3.1.10. unit_scaling.GELU
- class unit_scaling.GELU(mult: float = 1.0, constraint: str | None = 'to_output_scale', approximate: str = 'none')[source]
Applies a unit-scaled Gaussian Error Linear Units function:
\[\text{GELU}(x) = x * \Phi(x)\]where \(\Phi(x)\) is the Cumulative Distribution Function for Gaussian Distribution.
When the approximate argument is ‘tanh’, Gelu is estimated with:
\[\text{GELU}(x) = 0.5 * x * (1 + \text{Tanh}(\sqrt{2 / \pi} * (x + 0.044715 * x^3)))\]- Parameters:
approximate (str?) – the gelu approximation algorithm to use:
'none'
|'tanh'
. Default:'none'
mult (float?) – a multiplier to be applied to change the shape of a nonlinear function. Typically, high multipliers (> 1) correspond to a ‘sharper’ (low temperature) function, while low multipliers (< 1) correspond to a ‘flatter’ (high temperature) function.

Parts of the exercise
A. List the three arguments shown in the class signature of the unit_scaling.GELU documentation, giving each one's name and default value.
B. Use the unit_scaling.GELU documentation to answer these questions.
(i) Which function does Φ(x) stand for?
(ii) What value of the approximate argument causes Gelu to be estimated with a formula containing Tanh?
(iii) What kind of function do high multipliers (> 1) typically correspond to?

Collected data
19.16212], [9.586068, -0.146317, 19.212502], [6.718846, 8.555958, 19.208814], [9.645732, 5.644031, 19.160971], [6.672303, -0.110373, 19.179872], [5.832384, 3.036336, 0.037075], [5.840178, 5.923804, 0.03716], [2.942213, 0.12729, 0.063563], [11.054786, 7.090977, 21.210926], [5.82368, 0.130363, 0.038597], [7.297645, 4.499241, 2.091835], [7.320562, 7.349397, 2.09122], [4.358041, 1.595314, 2.113355], [7.260149, -1.365553, 2.096638], [4.359093, 7.36859, 2.027038], [8.721501, 5.862326, 4.343594], [5.805799, 0.171971, 4.101052], [5.916241, 3.042039, 4.107787], [5.753519, 5.921591, 4.063863], [2.927932, 0.02398, 4.048005], [7.128517, 1.34939, 14.644589], [6.711009, 5.423628, 14.921998], [3.240338, 0.755064, 14.678545], [8.376533, 7.800205, 14.63261], [10.453544, 5.918066, 14.691977], [6.351031, 7.432524, 12.637629], [8.610058, 5.685078, 12.647577], [5.170444, 1.084223, 12.596668], [7.531952, -0.70607, 12.678157], [6.933211, 3.401008, 12.672274], [5.4774, -0.958871, 10.603675], [10.697641, 6.006251, 10.611583], [7.221149, 1.352624, 10.61537], [6.630493, 5.416227, 10.577815], [3.137802, 0.768898, 10.597954], [7.510398, -0.627763, 8.529484], [6.92425, 3.360772, 8.538033], [6.312219, 7.459453, 8.535782], [8.664573, 5.732686, 8.607723], [5.223737, 1.066904, 8.552135], [6.691632, 5.363162, 6.535817], [3.211509, 0.856009, 6.581739], [5.421275, -0.987363, 6.538883], [10.640811, 6.05324, 6.575485], [7.242866, 1.418148, 6.29425], [12.566833, 5.978709, 15.916869]]}}], "run_times": ["r²SCAN equation of state in the DFT code (1 atoms): 14 s on 16 vCPUs (Intel Xeon).", "vibrations with the learned potential PET-OMat (108 atoms): 63 s on 16 vCPUs (Intel Xeon).", "search for sites, and vibrations, with the learned potential PET-OMat, 4 runs (88 to 108 atoms): 185 to 329 s each on 16 vCPUs (AMD EPYC).", "r²SCAN relaxation, 16 runs (88 to 109 atoms): 32 to 788 s each on 16 vCPUs (AMD EPYC, Intel Xeon).", "search for the boundary's structure with the learned potential PET-OMat, 3 runs (88 to 100 atoms): 48 to 56 s each on 16 vCPUs (Intel Xeon)."]}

Task answers
A.
- mult: 1.0
- constraint: 'to_output_scale'
- approximate: 'none'

B.
(i) Φ(x) stands for the Cumulative Distribution Function for Gaussian Distribution.
(ii) The value is 'tanh'.
(iii) They typically correspond to a 'sharper' (low temperature) function.